- TASK BRIEF -
Check the records below for the word "outermost" and state how many lines contain it, replying with the number only.

- PROVIDED ENTRIES -
According to r2SCAN, a (10-10) thin film of TiTl2LiCl6 (~12 Å thick, indexed on the ordered crystal's axes, outermost Cl replaced by Br) has an IP of 4.76 eV.

At the r2SCAN level, the (11-20) surface of Ba2Zn2SiSn (P-6m2) (9.0 Å film) shows an IP of 3.20 eV.

At the LDA level, the (110) surface of RbPS3 (Immm) (5.4 Å film) shows an IP of 5.26 eV.

At the PBEsol level, the (11-20) face of PtLaSbO6 (P312, no. 149) (10.5 Å thick film) shows an IP of 5.94 eV.

At the HSE06 level, the (010) face of Cs2SiH2F4 (C2/m, no. 12) (11.8 Å thick film) shows an IP of 6.56 eV.

At the PBEsol level, the (100) face of IrTaO4 (C2/m, no. 12) (11.9 Å thick film) shows an IP of 6.27 eV.

At the MS2 level, a (11-20) thin film of LiBr (lithium bromide) (thickness ≈ 8 Å) shows an IP of 7.49 eV.

At the HSE06 level, the (11-20) face of VCrCsCl6 (P312, no. 149) (12.4 Å thick film) shows an IP of 6.09 eV.

According to HSEsol, the (100) face of HgCuAgSiS4 (I-4, no. 82) (8.3 Å thick film) has an IP of 6.26 eV.

At the r2SCAN+D3(BJ) level, a 2D sheet of ordered SnS0.4Se1.6 (C2/m, no. 12) (2 monolayers) shows an IP of 6.35 eV.

According to r2SCAN+D3(BJ)-ATM, a neutral yttrium vacancy defect (VY) in a sheet of YHSe2 (32 atoms/cell) (remark: doubtful) has an IP of 5.33 eV.

According to r2SCAN, the (010) face of ordered CdS0.6Se0.4 (Cm, no. 8) (4.2 Å thick film) has an IP of 6.12 eV.

At the HISS level, a (001) thin film of SnCaBa (approximately 10 Å thick, with Sr on the outermost Ba sites) shows an IP of 2.84 eV.

According to r2SCAN, the (010) surface of CdHg4SeTe4 (Imm2) (4.6 Å film) has an IP of 5.30 eV.

According to LAK, the (0001) face of β-germanium nitride (P63/m, no. 176) (7.7 Å thick film) has an IP of 6.21 eV.

According to HSE06, the (010) face of BiMoO4 (Pnc2, no. 30) (8.1 Å thick film) (remark: doubtful: this k-mesh is coarse for a metal) has an IP of 5.16 eV.

According to EV93, a (11-20) thin film of MgCN2 (magnesium cyanamide) (approximately 8 Å thick, with Zn on the outermost Mg sites) has an IP of 5.23 eV.

According to LDA, the (001) face of IrCs2OCl5 (Cmcm, no. 63) (8.6 Å thick film) has an IP of 5.96 eV.

According to HSE06, the (110) surface of TiSnS4 (Imma) (7.5 Å film) has an IP of 6.69 eV.

According to PBEsol, the (001) face of LuNbO4 (lutetium niobate) (C2/m, no. 12) (13.5 Å thick film) has an IP of 7.41 eV.

According to HSE06, the (110) face of chalcopyrite lithium aluminum telluride (15.7 Å thick film) has an IP of 6.25 eV.

According to r2SCAN+rVV10, the (100) face of NaO2Cl (C2/c, no. 15) (5.8 Å thick film) has an IP of 5.55 eV.

According to PBEsol, the (110) face of ordered Ba0.25Sr0.75S (P4/mmm, no. 123) (12.2 Å thick film) has an IP of 4.33 eV.

According to HISS, the (100) face of SrO2 (strontium peroxide) (Immm, no. 71) (10.5 Å thick film) has an IP of 4.79 eV.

Computed values

At the HSE06 level, SrIr2B2N (I4/mmm, #139) (pressurized to 5 GPa) (remark: without LO-TO splitting) shows a highest zone-center phonon frequency of 1204 cm-1. According to HISS, W3Rh (Fm-3m, #225) (remark: without LO-TO splitting) has a highest zone-center phonon frequency of 195 cm-1. According to SevenNet-l3i5 (machine-learned potential), VCrPt4 (Pmmm, #47) (uniaxial [010] strain of -3%) (remark: without LO-TO splitting) has a highest zone-center phonon frequency of 252 cm-1. According to PBEsol, aluminum monoselenide (Pnnm, #58) (remark: without LO-TO splitting) has a highest zone-center phonon frequency of 431 cm-1. At the PBEsol level, SnGe4Se4Te (R3m, #160) (-0.75% biaxial strain parallel to (0001)) (remark: without LO-TO splitting) shows a highest zone-center phonon frequency of 192 cm-1. According to HSE06, TiIrAl5 (P4/mmm, #123) (remark: without LO-TO splitting) has a highest zone-center phonon frequency of 370 cm-1. According to PBEsol, CsSrH2F (P4/mmm) (at 1.5 GPa) (remark: without LO-TO splitting) has a highest zone-center phonon frequency of 1155 cm-1. At the SOGGA level, Zr2AgAuZn2 (P-6m2, #187) (remark: without LO-TO splitting) shows a highest zone-center phonon frequency of 235 cm-1. According to PBEsol, Ti2NbW3N6 (R3, #146) (remark: without LO-TO splitting) has a highest zone-center phonon frequency of 625 cm-1. At the MACE-MPA-0 (machine-learned potential) level, Hg4Se3S (Amm2, #38) (uniaxial [010] strain of -4.5%) (remark: without LO-TO splitting) shows a highest zone-center phonon frequency of 214 cm-1. According to SOGGA, L12 Ni3Co (Pm-3m) (+2.4% biaxial strain in the (001) plane, other dimensions held) (remark: without LO-TO splitting) has a highest zone-center phonon frequency of 270 cm-1. At the MACE-MPA-0 (machine-learned potential) level, Zr2TaN3 (Immm) (remark: without LO-TO splitting) shows a highest zone-center phonon frequency of 460 cm-1.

Simulation summary

Sr₂TiO₉P₂ (Cc, #9), at a temperature of 600 K / r2SCAN meta-GGA / cubic force at classical thermal amplitudes (% of harmonic): 18 / four-phonon percentage of the total scattering rate of heat-carrying phonons: 19 / Wigner coherence term as a percentage of total κ_L: 47
MgGa2GeN4 (I-42m) / r2SCAN meta-GGA / root-mean-square displacement of Mg along one axis at 298 K: 0.068 Å / root-mean-square displacement of Ga along one axis at 298 K: 0.060 Å / root-mean-square displacement of Ge along one axis at 298 K: 0.055 Å / root-mean-square displacement of N along one axis at 298 K: 0.064 Å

Simulation summary

* Hf4PtS8TeSe, two-dimensional structure: HSE06@PBE (remark: doubtful: the k-points may have missed a band edge, or a crossing of bands) computed band-gap energy 0.7 eV
* Au3CdPb in P3m1: PBEsol computed band-gap energy 0.0 eV
* GeSb2Te4 in R3m: HSE06 (remark: doubtful: the step to a band edge, which was taken from another method's bands, may not hold here) computed band-gap energy 0.3 eV
* LaCa in P4/mmm: PBE computed band-gap energy 0.0 eV
* Cd3Ga8 in Immm: rev-vdW-DF2 computed band-gap energy 0.0 eV
* TiSiO4 in Pmma, +1.5% biaxial strain parallel to (001): TPSS computed band-gap energy 3.4 eV
* WS2 in P21/c, -3% uniaxial strain along [001], other dimensions held: PBEsol computed band-gap energy 0.0 eV [lab value: WS2 (phase not stated): band gap 1.35 eV (indirect, n-type)]
* BN in P-6m2, relaxed from P-6m2: rev-vdW-DF2 computed band-gap energy 4.3 eV [lab value: optical gap 6.04 eV (deep-UV cryogenic micro-photoluminescence of the exciton)]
the Rh (001)–SnO₂ (101) interface was studied in r²SCAN+rVV10, where its spacing equals 1.65 Å.
a hexagonal CdS (11-20)/orthorhombic OsSb₂ (010) junction was studied in r²SCAN+rVV10, where its work of separation equals 0.71 J/m², its shortest distance across equals 2.45 Å and its interface dipole equals 0.00 eV.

- OUTPUT BELOW -
3